May 9 (Bloomberg) -- Mexico’s peso traded at its highest level this year as the central bank refrained from discussing rate cuts in minutes of its April meeting even as it cited risks to economic growth.
The currency was little changed at 12.9480 per U.S. dollar in Mexico City, after closing yesterday at 12.9474, the strongest since Dec. 18. The peso gained 0.5 percent this week.
The central bank said in minutes of its April 25 meeting published today that first-quarter growth was slower than expected. To support Latin America’s second-largest economy, policy makers voted unanimously to hold the target lending rate at a record low 3.5 percent.

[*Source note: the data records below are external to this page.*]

Relaxed structures from a DFT study of gaseous InHCl; name: chlorohydridoindium

They can include metastable forms and fragments. An ion may have rearranged or come apart. Learned potentials proposed many of the starting structures.

The neutral form of InHCl (1 Cl, 1 H and 1 In atoms, doublet), relaxed in ωB97X-D3(BJ):
3
pbc="F F F"
In -0.66 -0.203 -0.3
H -0.938 0.79 1.124
Cl 1.598 -0.587 -0.824

The cation of InHCl (1 Cl, 1 H and 1 In atoms, charge +1, singlet), relaxed in ωB97X-D3(BJ):
3
pbc="F F F"
In -0.137 0.073 0.097
H -1.369 0.732 0.97
Cl 1.506 -0.804 -1.067

The anion of InHCl (1 Cl, 1 H and 1 In atoms, charge -1, singlet), relaxed in ωB97X-D3(BJ):
3
pbc="F F F"
In -0.867 0.109 0.538
H -0.023 1.518 -0.381
Cl 0.89 -1.627 -0.157
Relaxed structures: Zr3PdZn2

Films of Zr3PdZn2 were cut with (110) or (101) faces. Each has the bulk's composition, and bare surfaces. Indices refer to the conventional cell of the ordered crystal (P4/mmm). On the cubic axes of the simpler crystal in which Zn and Pd aren't told apart, (110) is of the type {110} and (101) is of the type {310}. The in-plane lattice was held at the bulk's, and all atoms relaxed.

The (110) surface of Zr3PdZn2 (P4/mmm), 9.4 Å film, relaxed in r2SCAN:
24
Lattice="9.9373 0 0 0 4.7134 0 0 0 20.0129" pbc="T T F"
Zn 1.617 0 6.418
Zn 8.32 0 6.418
Zr 0 2.357 6.515
Zr 3.313 2.357 6.478
Zr 6.624 2.357 6.478
Pd 4.969 0 6.616
Pd 4.969 2.357 8.664
Zr 3.307 0 8.839
Zr 6.63 0 8.839
Zn 1.659 2.357 8.811
Zn 8.278 2.357 8.811
Zr 0 0 8.851
Zn 1.659 0 11.202
Zn 8.278 0 11.202
Zr 0 2.357 11.162
Zr 3.307 2.357 11.173
Zr 6.63 2.357 11.173
Pd 4.969 0 11.349
Pd 4.969 2.357 13.397
Zr 0 0 13.498
Zr 3.313 0 13.535
Zr 6.624 0 13.535
Zn 1.617 2.357 13.595
Zn 8.32 2.357 13.595

The (110) surface of Zr3PdZn2 (P4/mmm), 9.4 Å film, relaxed in PBEsol:
24
Lattice="9.826 0 0 0 4.6754 0 0 0 20.0129" pbc="T T F"
Zn 1.6 0 6.382
Zn 8.226 0 6.382
Pd 4.913 0 6.619
Zr 0 2.338 6.557
Zr 3.288 2.338 6.578
Zr 6.538 2.338 6.578
Zr 0 0 8.826
Zr 3.25 0 8.828
Zr 6.576 0 8.828
Pd 4.913 2.338 8.826
Zn 1.614 2.338 8.853
Zn 8.212 2.338 8.853
Zn 1.614 0 11.16
Pd 4.913 0 11.187
Zn 8.212 0 11.16
Zr 0 2.338 11.187
Zr 3.25 2.338 11.185
Zr 6.576 2.338 11.185
Zr 3.288 0 13.435
Zr 6.538 0 13.435
Pd 4.913 2.338 13.394
Zr 0 0 13.456
Zn 1.6 2.338 13.631
Zn 8.226 2.338 13.631

The (101) surface of Zr3PdZn2 (P4/mmm), 12.5 Å film, relaxed in r2SCAN:
24
Lattice="10.4813 0 0 0 3.3329 0 0 0 24.4977" pbc="T T F"
Zn 0.518 1.666 6.135
Zr 6.163 0 6.712
Zr 9.242 0 7.525
Pd 4.275 1.666 7.725
Zr 1.929 0 8.109
Zn 7.138 1.666 8.727
Zn 0.032 1.666 9.562
Zr 5.029 0 9.822
Pd 2.75 1.666 10.228
Zr 8.39 0 10.685
Zr 1.086 0 11.716
Zn 6.276 1.666 11.743
Zr 4.066 0 12.782
Zn 9.358 1.666 12.755
Zr 7.243 0 13.813
Pd 2.402 1.666 14.27
Zr 0.123 0 14.676
Zn 5.12 1.666 14.936
Zn 8.496 1.666 15.771
Zr 3.223 0 16.389
Pd 0.878 1.666 16.773
Zr 6.391 0 16.972
Zr 9.47 0 17.786
Zn 4.635 1.666 18.363

The (101) surface of Zr3PdZn2 (P4/mmm), 12.5 Å film, relaxed in PBEsol:
24
Lattice="10.3672 0 0 0 3.306 0 0 0 24.4977" pbc="T T F"
Zn 0.543 1.653 6.186
Zr 6.185 0 6.771
Zr 9.162 0 7.599
Pd 4.24 1.653 7.743
Zr 1.912 0 8.15
Zn 7.09 1.653 8.789
Zn 0.057 1.653 9.613
Zr 4.978 0 9.814
Pd 2.746 1.653 10.261
Zr 8.325 0 10.718
Zn 6.214 1.653 11.715
Zr 1.08 0 11.756
Zr 4.016 0 12.742
Zn 9.249 1.653 12.783
Zr 7.138 0 13.78
Pd 2.35 1.653 14.237
Zr 0.118 0 14.684
Zn 5.039 1.653 14.884
Zn 8.373 1.653 15.709
Zr 3.184 0 16.347
Pd 0.856 1.653 16.754
Zr 6.301 0 16.899
Zr 9.278 0 17.727
Zn 4.553 1.653 18.312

“The minutes were a little more neutral than we thought,” Juan Carlos Alderete, a currency strategist at Grupo Financiero Banorte SAB in Mexico City, said by phone. “We were expecting the possibility of a discussion about rate cuts, and we didn’t see that.”

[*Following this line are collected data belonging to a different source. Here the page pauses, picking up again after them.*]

Relaxed structures: Bi2Te2Se on BiBrTe

In the stack, the two sheets are strained by up to about 3% to share a cell.

The stack (Bi21Br7Se7Te21), relaxed in r2SCAN+rVV10:
56
Lattice="11.3344 0 0 5.6672 9.8158 0 0 0 28.4762" pbc="T T F"
Br 4.856 0.935 6.999
Br 12.143 2.337 7.001
Br 8.098 3.738 6.999
Br 4.049 5.143 7
Br 11.334 6.544 7.001
Br 7.287 7.947 7.001
Br 14.572 9.347 7
Bi 11.334 0.001 8.82
Bi 7.286 1.403 8.829
Bi 3.239 2.806 8.828
Bi 10.525 4.208 8.829
Bi 6.476 5.607 8.826
Bi 13.762 7.01 8.828
Bi 9.718 8.413 8.826
Te 2.425 0.477 10.569
Te 9.706 1.865 10.579
Te 5.669 3.272 10.59
Te 12.951 4.674 10.589
Te 8.911 6.081 10.583
Te 4.864 7.471 10.568
Te 12.145 8.881 10.588
Te 6.789 1.107 14.218
Te 10.844 2.513 14.228
Te 3.548 3.909 14.219
Te 7.589 5.309 14.224
Te 11.643 6.712 14.217
Te 15.685 8.125 14.239
Te 8.41 9.507 14.238
Bi 0.309 0.171 16
Bi 4.36 1.574 15.992
Bi 8.404 2.974 15.991
Bi 12.454 4.377 15.989
Bi 5.168 5.776 15.994
Bi 9.217 7.181 15.993
Bi 13.263 8.585 15.992
Se 9.216 0.638 17.85
Se 5.977 3.442 17.848
Se 1.93 2.038 17.851
Se 10.026 4.842 17.853
Se 14.074 6.248 17.854
Se 6.785 7.65 17.85
Se 10.833 9.052 17.852
Bi 6.787 1.104 19.72
Bi 10.835 2.509 19.718
Bi 3.547 3.91 19.719
Bi 7.598 5.312 19.719
Bi 11.644 6.713 19.717
Bi 15.692 8.115 19.718
Bi 8.406 9.518 19.718
Te 0.31 0.17 21.478
Te 4.358 1.572 21.477
Te 8.406 2.975 21.478
Te 12.454 4.377 21.478
Te 5.168 5.779 21.478
Te 9.215 7.181 21.478
Te 13.263 8.584 21.478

Three-month peso historical volatility, a measure of the currency’s fluctuations, dropped for a 20th straight day, falling to 7.06 percent. The stretch of decreases is the longest since September 2012, according to data compiled by Bloomberg.
Benchmark government peso bonds rose this week the most since February after President Enrique Pena Nieto sent energy legislation to congress on April 30, easing concern that the opening of the state-controlled oil industry to private investment might be delayed.
Yields on peso bonds maturing in 2024 rose five basis points, or 0.05 percentage point, to 5.98 percent today, paring their decrease this week to 20 basis points.